It’s A Rough Life

ReadWriteWeb: You Can’t Always Get What You Want: Apple’s Disappointing Music Announcements at WWDC

At first blush, the thought of having your entire music collection available through iCloud sounded like an amazingly awesome deal. And for those of us who have amassed large record collections outside of the iTunes marketplace, it felt as though we were being pardoned for sins against the $.99 download – whether we came across our mp3s through ripping, legal filesharing, or piracy.

But it’s important to note that Apple’s new offer does not involve music streaming. True, you can have your music collection synced across devices (up to 10 of them). But you will still have to download the music you want to play on to your iPhone or iPad or iPod Touch or Mac. You won’t be able to access your entire collection and randomly shuffle between all the glorious gigabytes.
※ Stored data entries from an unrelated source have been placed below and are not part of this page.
First-principles data

We ran HSE on SnRb$_{2}$H$_{5}$F in No. 107 (uniaxial [100] strain of +2.25%) and found that its lattice constant c is 9.134 Å, its density is 3.186 g/cm³, its mean distance to the nearest neighbour is 2.124 Å and its mean transverse strain is -0.667 %.
We ran HISS on Ba3BiAs4 in Immm (+0.75% uniaxial strain along [001]) and found that its density of states within about 0.2 eV of the Fermi level is 0.190 states/eV per atom, its energy relative to the unstrained cell is 0.293 meV/atom and its uniaxial stress, positive in tension is 0.386 GPa.
We ran r²SCAN+rVV10 on PtVTiS$_{6}$ in No. 8 (biaxially strained by -1% in the (010) plane) and found that its largest spin moment on one atom is 1.185 μB.
We ran DFT-LDA on Ni$_{2}$Pd$_{2}$CoFe$_{5}$ in No. 123 and found that its net moment is 1.67 μB/atom.
We ran HSE on Mg2HgCdSe4 in P3m1 and found that its bulk modulus is 50 GPa.
When AlGa$_{5}$Sb$_{3}$As$_{3}$ in No. 156 is calculated with HSE, the computed smallest direct gap is 0.249 eV.
We ran r²SCAN on LaPd6As in P4/mmm and found that its density is 10.45 g/cm³, its mean distance to the nearest neighbour is 2.775 Å, its lattice constant a is 4.179 Å, its lattice constant c is 7.758 Å and its mean distance from the As site to its 12 nearest neighbours is 2.795 Å.
Experimentally, unstrained SiC (phase not stated) has a hole mass of 1 m_e. When 36H-silicon carbide ([0001], [11-20] shear strain component = +4.5%) is calculated with GGA-PBEsol (remark: doubtful: the result may have an error that comes from the set-up or the analysis), the hole mass (harmonic mean over directions) is 1.091 m_e.
We ran GGA-PBEsol on tin(II) diphosphate (Sn$_{2}$P$_{2}$O$_{7}$) in No. 14 (cell parameters taken from Cu$_{2}$P$_{2}$O$_{7}$) and found that its hole mass (harmonic mean over directions) is 0.907 m_e.
We ran TPSS on MgSnPSb in I212121 and found that its energy of formation is -0.22 eV/atom.
We ran HISS on silicon disulfide (SiS$_{2}$) in No. 20 and found that its mean electron mass is 0.77 m_e.
We ran vdW-DF3-opt1 on Pb$_{2}$IrLiO$_{6}$ in No. 146 and found that its density of states within about 0.2 eV of the Fermi level is 0.492 states/eV per atom.
We ran r²SCAN on Ru2NiPdSi2 in P4/mmm and found that its elastic constant C33 is 337.4 GPa, its elastic constant C44 is 98.91 GPa, its Poisson's ratio (Hill average) is 0.316, its longitudinal speed of sound in a polycrystal is 6.076 km/s, its transverse speed of sound in a polycrystal is 3.153 km/s and its elastic Debye temperature is 450.2 K.
We ran r²SCAN on KFeAlH6 in P312 and found that its volume is 10.3 Å³/atom.
We ran DFT-LDA on BiLi$_{9}$Sb$_{2}$ in No. 71 ((001) in-plane biaxial strain of +1.5%, no out-of-plane cell relaxation) (remark: doubtful) and found that its mean electron mass is 0.37 m_e.
We ran rVV10 on C$_{10}$H$_{7}$F$_{2}$NO$_{3}$S in No. 2 and found that its energy of formation is -0.42 eV/atom.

Simulation summary

We ran BEEF-vdW on rescaled rev-vdW-DF2 geometries on P in place of one Ti atom 1.3 Å below the Si-terminated C49-TiSi2(021) surface (axes a < c < b, P relaxes off the site) (remark: the same calculation in rev-vdW-DF2 missed its lab check on pure metals; the real surface would probably be partly covered by its own adatoms; metastable, as the impurity lies lower away from the site) and found that its ΔE for host + PH3(g) → host with P in place of one Ti + 3/2 H2(g) + Ti(s) is 2.26 eV.
We ran r2SCAN+rVV10 on bis(ethylcyclopentadienyl)ruthenium adsorbed on a full inhibitor layer of acetic acid (bound by AcOH → C2H3O2* + ½ H2; 6.7 per nm²) on Cu(111) (clean surface) (1.48 nm² supercell) and found that its minimum interatomic distance between C of the adsorbed molecule and H of the inhibitor layer is 2.47 Å, its h(Ru) of the precursor above the uppermost heavy atom of the unperturbed layer is 3.2 Å and its net charge of the adsorbed molecule by Bader charge analysis is 0.02 e.
We ran RPBE on the Σ3 (110) twist grain boundary in fcc Al (remark: not checked against measurements; the cut leaves faces that lie above the crystal's plain ones) and found that its work of separation of the interface is 1.45 J/m2.
We ran RPBE on r2SCAN geometries on Ta_Ti at the (0001) I2 stacking fault in titanium (space group P6_3/mmc) (remark: not checked against measurements) and found that its ΔE_seg (site adjacent to the fault plane, nearest position, negative = segregation favored) is -0.162 eV.
When As replacing Si at the coincidence interface between Si-terminated CoSi2(111) and Si-terminated 3C-SiC(111) (1.10 nm² of interface per solute atom, surface cell ratio 9:13, relative rotation 13.9°, residual SiC strain 1.5% / 1.5%) is calculated with r²SCAN (remark: this method missed its lab check; an idealized interface, with no sites tried inside the SiC), the Rice-Wang strengthening energy per solute atom (positive = strengthening, negative = embrittling), solute remaining on the CoSi2 surface is -0.79 eV and the shift in the work of separation per unit interface area due to segregation, for cleavage leaving the solute on CoSi2 is -0.11 J/m2.
We ran transition-state theory on optB88-vdW//r2SCAN+rVV10 (no better than guessing on published processes) on the initial uptake of bis(ethylcyclopentadienyl)ruthenium with no inhibitor on bare Mo(110) vs. methylated amorphous SiO2 standing in for SiOCH, σ(Si-CH3) = 2.8 nm⁻², σ(OH) = 1.4 nm⁻² (precursor partial pressure 10 Pa) (remark: r2SCAN+rVV10 missed its lab check on sticking probabilities; first steps on ideal surfaces, not a film's selectivity; one patch of a glass that a learned potential made; the limits are for a further step that takes 1 s or no time; the slab may have a lower form; this approach missed its lab check on selectivity; uptake on Mo(110) may be too high; uptake on SiOCH may be too high) and found that its lower estimate of log10 of the relative uptake rate, Mo(110) vs. SiOCH, at T = 150 °C is 14.4 and its upper limit of the common logarithm of the uptake rate on Mo(110) divided by that on SiOCH, 150 °C is 18.1.
We ran CCSD(T)//ωB97X-D3(BJ) on the gas-phase dipolar dissociation e⁻ + Ga(OH2) → H2O⁺ + Ga⁻ + e⁻ (remark: not checked against measurements; an atom's spin-orbit lowering may be too small) and found that its minimum energy thermochemically required for the reaction at 0 K is 12.45 eV.
We ran rev-vdW-DF2 on adsorbed SiClF on the Mo–Si-terminated t-MoSi2(110) surface (t = tetragonal) (remark: this method missed its lab check) and found that its formation energy relative to HF(g), SiH4(g), HCl(g) and H2(g) is -2.88 eV.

monoclinic Ge4Hf3Pd4Zr (space group Pm, #6) by r2SCAN meta-GGA -> atomic volume 17 Å3/atom
rhombohedral Al2Ga6P5Sb3 (space group R3m, #160), +1.6% equibiaxial strain in (11-20) by DFT (PBEsol) -> atomic volume 24 Å3/atom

Within DFT (r2SCAN), Si on Al's site next to interstitial O in α-Al2O3 in R-3c (charge -1) is found to have a net atomic charge from Bader analysis for one Al atom 2.3 Å from the center of the defect of 2.52 e, a net atomic charge from Bader analysis for one Al atom 2.7 Å from the center of the defect of 2.50 e, a net atomic charge from Bader analysis for one O atom 2.7 Å from the center of the defect of -1.66 e, a net atomic charge from Bader analysis for one O atom 3.6 Å from the center of the defect of -1.67 e, a net atomic charge from Bader analysis for one O atom 3.7 Å from the center of the defect of -1.66 e and a net atomic charge from Bader analysis for one O atom 3.9 Å from the center of the defect of -1.66 e.
A surface Al atom (bonded to 3 N, and to F of the adsorbate; level with the adsorbate-free surface's top heavy atom; Al-N 1.82 to 2.05 Å, Al-adsorbate F 1.76 Å) beside intact adsorbed WF6 on bare AlN(10-10) (coverage 1.08 per nm²) was studied in r2SCAN on r2SCAN+rVV10 geometries (remark: partly dissociated, with a bond stretched by over 18%; at best metastable, as a reacted form is lower), where its ground-state q_Bader(Al) equals 2.43 e and its atoms-in-molecules (AIM) charge on Al with the core vacancy present and its charge counted equals 2.72 e.
A surface Al atom (bonded to 7 Al, and to 2 O of the adsorbate; 0.1 Å above the adsorbate-free surface's top heavy atom; one of 2 alike) beside reacted O3 (split into 3 × O (on Al)) on adsorbate-free Al(111) (surface coverage 0.91 nm⁻²) was studied in r2SCAN on r2SCAN+rVV10 geometries (remark: other products may be lower), where its ground-state q_Bader(Al) equals 1.35 e and its atoms-in-molecules (AIM) charge on Al with the core vacancy present and its charge counted equals 0.44 e.
Within DFT (r2SCAN), Al on Ga's site next to Hf on In's site in InGaZnO4 in P2/m (Ga and Zn ordered in rows, charge +1, on the In site with 6 O at 2.17 to 2.23 Å, atom: Al with 5 O at 1.81 to 2.00 Å, part of the defect) is found to have an Al Bader charge q (ground state) of 2.50 e.
A surface Al atom (bonded to 6 Ru and 4 Al, and to Cl of the adsorbate; level with the adsorbate-free surface's top heavy atom) beside reacted AlMe2Cl (split into C2H6Al (on Ru) and Cl (on Al and Ru)) on clean (110) surface of RuAl (surface coverage 1.00 nm⁻²) was studied in r2SCAN on r2SCAN+rVV10 geometries (remark: other products may be lower), where its ground-state q_Bader(Al) equals 1.93 e and its atoms-in-molecules (AIM) charge on Al with the core vacancy present and its charge counted equals 0.47 e.
Within r2SCAN on r2SCAN+rVV10 geometries, an Al atom (bonded to 2 C and Cl, and to O of the surface) of intact adsorbed AlMe2Cl on α-cristobalite SiO2(101) with 4.9 Si-CH3 per nm² (coverage 0.61 per nm²) is found to have a ground-state q_Bader(Al) of 2.32 e, an atoms-in-molecules (AIM) charge on Al with the core vacancy present and its charge counted of 2.41 e and a screening electrons gained by the adsorbate with the core hole (Bader count, which overstates charge transfer) of 0.16.
Within DFT (r2SCAN), Al on Zr's site next to F on O's site in HfZrO4 in Pc (polar orthorhombic phase, Hf and Zr in alternate (001) planes, charge 0, on the O site with 2 Zr at 2.04 to 2.16 Å and 1 Hf at 2.13 Å, atom: Al with 5 O at 1.90 to 1.98 Å and 1 F at 1.98 Å, part of the defect) is found to have an Al Bader charge q (ground state) of 2.53 e.
A surface Al atom (bonded to 6 Ni and Al, and to N of the adsorbate; 0.3 Å above the adsorbate-free surface's top heavy atom; one of 2 alike) beside intact adsorbed Sn(NMe2)4 on clean (110) surface of NiAl (surface coverage 1.08 nm⁻²) was studied in r2SCAN on r2SCAN+rVV10 geometries (remark: partly dissociated, with a bond stretched by over 18%), where its ground-state q_Bader(Al) equals 1.80 e, its atoms-in-molecules (AIM) charge on Al with the core vacancy present and its charge counted equals 0.49 e and its CLS_max − CLS_min for Al 2p3/2 over like atoms (initial state) equals 0.12 eV.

First-principles data

DFT-PBEsol gives L10 AuCu a length of lattice vector a of 2.823 Å and a c of 3.566 Å. As measured, it has a = 2.8, c = 3.67 Å (diffraction).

Even in today’s world of super-convenience, it never ceases to amaze me how often people are disappointed in technological announcements like iCloud. Now I wouldn’t say Apple’s products are ever perfect (even Jobs poked fun at the failure that was MobileMe) and I’m the first to be cautious about putting all your content on remote servers, but it amuses me Audrey Watters at RWW thinks Apple’s music announcement is disappointing.
Ms. Watters, you have a rough life.
It’s not enough that we have have 500 gigabyte hard drives to store our entire music collections on and it’s definitely not enough to have a measly 16 to 32 gigs of space on our iPhones (Ha! I can only fit 30 albums on my phone, it’s bullshit!).
Now it’s not enough to store your entire collection on iCloud, because shit, I can’t stream my entire collection wherever I am, whenever I want. Gimme, gimme, gimme. Now. Bigger. Everywhere. I’m reminded of Umair Haque’s Opulence Bubble I posted earlier this month.
It’s make me wonder if people who are this easy to disappoint also expect relationships with no fighting, cars that never run out of gas and perfect weather everywhere.